Sum of Squares Between Groups: 116.8
Sum of Squares Within Groups: 13.2
Sum of Squares Total: 130

Degrees of Freedom

# Degrees of Freedom
N = len(A) + len(B) + len(C)

df_B = k - 1
df_W = N - k
df_T = N - 1

print(f"df Between Groups: {df_B}")
print(f"df Within Groups: {df_W}")
print(f"df Total: {df_T}")

>>> Output

df Between Groups: 2
df Within Groups: 12
df Total: 14

Mean Squares

# Mean Squares

MSB = SSB / df_B
MSW = SSW / df_W

print(f"Mean Squares Between Groups: {MSB}")
print(f"Mean Squares Within Groups: {MSW}")

>>> Output

Mean Squares Between Groups: 58.4
Mean Squares Within Groups: 1.1

F-Statistic

# F-Statistic

F = MSB / MSW
print(f"F-Statistic: {F}")

>>> Output

F-Statistic: 53.1

Determine p-Value Using an F-distribution table or statistical software with \( df_1 = df_{Between} = 2 \) and \( df_2 = df_{Within} = 12 \), an F-value of 53.1 is highly significant (p < 0.001).

Automatic Calculation

For calculation the p-value and the f-statistics of the ANOVA we can use the 'f_oneway' method of the 'scipy.stats' library:

from scipy.stats import f_oneway

f,p = f_oneway(A, B, C)

print(f"F-Statistic: {f}")
print(f"P-Value: {p}")

>>> Output

F-Statistic: 53.09090909090907
P-Value: 1.0959316602384747e-06

Interpretation

Since the p-value is less than 0.05, we reject the null hypothesis. There are significant differences in production times among the three machines.

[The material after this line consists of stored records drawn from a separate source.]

| crystal | space group | case | functional | remark | top optical phonon [cm-1] |
|---|---|---|---|---|---|
| monoclinic ZrSe2S6 | #12 | - | r2SCAN+D3(BJ) | without LO-TO splitting | 348 |
| orthorhombic Ge2Sn4SiC | #38 | uniaxially strained by +1.6% along [100], zero transverse strain | GGA-PBEsol | without LO-TO splitting | 489 |
| Mg2AgGaTe4 | I-42m | +3% uniaxial strain along [001] | HSE | without LO-TO splitting | 261 |
| orthorhombic Al3PAs2 | #44 | - | r²SCAN | without LO-TO splitting | 423 |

Post-Hoc Analysis To identify which specific machines differ we can perform a Tukey HSD Test revealing that:

from scipy.stats import tukey_hsd

tukey_results = tukey_hsd(A,B,C)
print(tukey_results)

>>> Output

Tukey's HSD Pairwise Group Comparisons (95.0% Confidence Interval)
Comparison  Statistic  p-value  Lower CI  Upper CI
(0 - 1)     -4.000     0.000    -5.770    -2.230
(0 - 2)      2.800     0.003     1.030     4.570
(1 - 0)      4.000     0.000     2.230     5.770
(1 - 2)      6.800     0.000     5.030     8.570
(2 - 0)     -2.800     0.003    -4.570    -1.030
(2 - 1)     -6.800     0.000    -8.570    -5.030

Machine A vs. Machine B: Significant difference
Machine A vs. Machine C: Significant difference
Machine B vs. Machine C: Significant difference

Conclusion: All three machines have significantly different production times, with Machine B (Y_mean_A = 17.6) being the slowest and Machine C (Y_mean_A = 10.8) being the fastest.

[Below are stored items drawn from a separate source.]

GeNb<sub>2</sub>S (010) (Imm2, No. 44), 5.2 Å thick film by DFT (PBE) (remark: doubtful: it includes the strain energy of another functional's geometry) → E<sub>surf</sub> 1.9 J/m2
Ir<sub>2</sub>Si<sub>2</sub>TaZr (100) (Pmn2<sub>1</sub>, No. 31), 5.8 Å thick film by DFT (LDA) (remark: doubtful: it includes the strain energy of another functional's geometry) → E<sub>surf</sub> 3.2 J/m2
Ag<sub>2</sub>BaSe<sub>4</sub>Sn (010) (I222, No. 23), 7.7 Å thick film by PET-MAD-S 1.6 (machine-learned potential) → E<sub>surf</sub> 0.2 J/m2
GePb2 (I-4m2), (100) surface, 9.3 Å film by DFT (PBE) → E<sub>surf</sub> 0.1 J/m2
ordered Ga<sub>0.2</sub>Al<sub>0.8</sub>As (100) (Imm2, No. 44), 8.1 Å thick film by MACE-MPA-0 (machine-learned potential) → E<sub>surf</sub> 0.6 J/m2
B2 CoFe (110), 5.9 Å thick film by DFT (LDA) (remark: doubtful: it includes the strain energy of another functional's geometry) → E<sub>surf</sub> 3.1 J/m2
AgCa (100) (Cmcm, No. 63), 6.1 Å thick film by DFT (LDA) (remark: doubtful: it includes the strain energy of another functional's geometry) → E<sub>surf</sub> 1.0 J/m2
TiP-type HfP (11-20), 5.4 Å thick film by PET-OMat-S (machine-learned potential) → E<sub>surf</sub> 1.7 J/m2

Assumptions of One-Way ANOVA

Before performing One-Way ANOVA, ensure that your data meet the following assumptions:

Independence of Observations: The samples are independent of each other.
Normality: The data in each group are approximately normally distributed.
Homogeneity of Variances: The variance among the groups should be approximately equal.

Task

Task: Student Performance

anova

Download the following dataset and load it into your notebook. Therefore use the python package openml.

# Dataset: https://www.openml.org/search?type=data&status=active&id=43098
import openml

dataset = openml.datasets.get_dataset(43098)
df ,_ ,_ ,_  = dataset.get_data(dataset_format="dataframe", target=None)
df.head()

It contains the academic performance of 1000 students in different subjects. Answer the following questions using Python:

Are the math.score results of different race.ethnicity groups significantly different (\(\alpha = 5\%\))?
Are the reading.score results of different lunch groups significantly different?

For both questions, proceed as follows:

Perform an ANOVA to answer both questions. Formulate an H₀ and perform:
- Manual calculation of the ANOVA
- Automatic calculation of the ANOVA using scipiy.stats.
Are both results matching? Interpret the results.